The concept of a telephone operator conjures recollections of Lily Tomlin’s snorting, sarcastic portrayal in TV episodes of “Laugh-In”. Her character of Ernestine kept viewers in stitches watching her outrageous lack of skills. The first true female telephone operator proved to be just the opposite.
During the late 1800s, the Boston Telephone Dispatch Company hired men to man the switchboards. This was not a very smart idea. Have you ever seen pictures of those old switchboards?
I question the multi-tasking skills of most males to smoothly juggle a wall full of plugs and flashing lights. The combination of mischievous young males and their control over the telephone is a recipe for crank-call chaos.

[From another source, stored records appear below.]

Relaxed structures: TiSn2Se6

In a sheet of TiSn2Se6, one Se atom in 18 (next to 3 Sn) was replaced by As or I. All runs used one cell of 27 atoms, in which the atoms and the in-plane lattice relaxed.

A sheet of TiSn2Se6, relaxed in PBEsol (VASP):
27
Lattice="2.0214 -10.7786 0 8.6739 7.2055 0 0 0 16.1959" pbc="T T F"
Se 3.698 -8.605 6.548
Se 6.72 -6.178 6.484
Se 3.024 -5.012 6.548
Se 6.047 -2.585 6.484
Se 2.35 -1.419 6.548
Se 5.373 1.008 6.484
Se 9.732 -3.754 6.574
Se 9.058 -0.161 6.574
Se 8.385 3.432 6.574
Ti 1.684 -8.982 8.098
Sn 4.554 -6.584 8.117
Ti 1.011 -5.389 8.098
Sn 7.489 -4.174 8.079
Sn 3.881 -2.991 8.117
Ti 0.337 -1.796 8.098
Sn 6.815 -0.582 8.079
Sn 3.207 0.601 8.117
Sn 6.141 3.011 8.079
Se 2.311 -7.005 9.622
Se 1.637 -3.412 9.622
Se 8.345 -2.154 9.648
Se 0.963 0.181 9.622
Se 7.671 1.439 9.648
Se 6.998 5.032 9.648
Se 5.322 -4.581 9.711
Se 4.649 -0.988 9.711
Se 3.975 2.605 9.711

As substituting for Se (next to 3 Sn) in a sheet of TiSn2Se6, 1 in 18, relaxed in PBEsol (VASP):
27
Lattice="2.0237 -10.7908 0 8.6018 7.1983 0 0 0 16.1959" pbc="T T F"
Se 3.763 -8.624 6.47
Se 9.559 -3.793 6.494
Se 2.406 -1.39 6.47
Se 8.957 -0.138 6.475
Se 8.299 3.374 6.475
Se 6.655 -6.258 6.565
Se 3.086 -5.006 6.568
Se 5.959 -2.547 6.565
As 5.442 1.021 6.621
Ti 1.713 -8.943 7.833
Ti 0.38 -1.835 7.833
Ti 9.557 1.792 7.942
Sn 7.376 -4.202 8.096
Sn 4.493 -6.618 8.176
Sn 3.814 -2.995 8.176
Sn 3.26 0.611 8.2
Sn 6.718 -0.581 8.318
Sn 6.051 2.976 8.318
Se 0.979 0.184 9.46
Se 2.229 -7.06 9.551
Se 1.543 -3.403 9.551
Se 8.384 -2.195 9.591
Se 7.019 5.084 9.591
Se 5.273 -4.596 9.771
Se 7.804 1.463 9.764
Se 4.561 -1.069 9.885
Se 3.864 2.649 9.885

I substituting for Se (next to 3 Sn) in a sheet of TiSn2Se6, 1 in 18, relaxed in PBEsol (VASP):
27
Lattice="2.0386 -10.8702 0 8.74 7.2653 0 0 0 16.1959" pbc="T T F"
I 5.381 1.009 6.078
Se 6.782 -6.185 6.491
Se 3.018 -5.06 6.535
Se 6.118 -2.648 6.491
Se 3.718 -8.705 6.613
Se 9.787 -3.791 6.59
Se 2.35 -1.409 6.613
Se 9.169 -0.135 6.602
Se 8.497 3.448 6.602
Sn 4.592 -6.629 8.103
Sn 7.551 -4.21 8.141
Sn 3.916 -3.028 8.103
Ti 10.385 -1.788 8.058
Sn 6.96 -0.655 8.062
Sn 6.25 3.132 8.062
Ti 9.032 5.43 8.058
Ti 1.144 -5.412 8.226
Sn 3.019 0.566 8.311
Se 7.696 1.443 9.543
Se 2.353 -7.086 9.643
Se 1.664 -3.413 9.643
Se 4.745 -0.97 9.642
Se 4.071 2.623 9.642
Se 5.347 -4.623 9.716
Se 8.424 -2.174 9.69
Se 0.846 0.159 9.694
Se 7.064 5.079 9.69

It was not long before the company realized the error of its ways and on September 1, 1878, gave Emma M. Nutt the opportunity to prove that a woman could do the job much better. She was impressive to the point of upstaging her husband, who was one of the male operators.
Emma was hired, becoming history’s first female telephone operator. She was followed by her sister, Stella Nutt. (It’s probably a good thing there were no sisters named Imma Nutt or Mia Nutt.)
Emma M. Nutt Day honors a woman who paved the way for many young women. Her career spanned thirty years and although the character was in complete contrast to the well-spoken, courteous Emma, the vocation inspired a comic sketch that brought laughter to our living rooms ninety years later.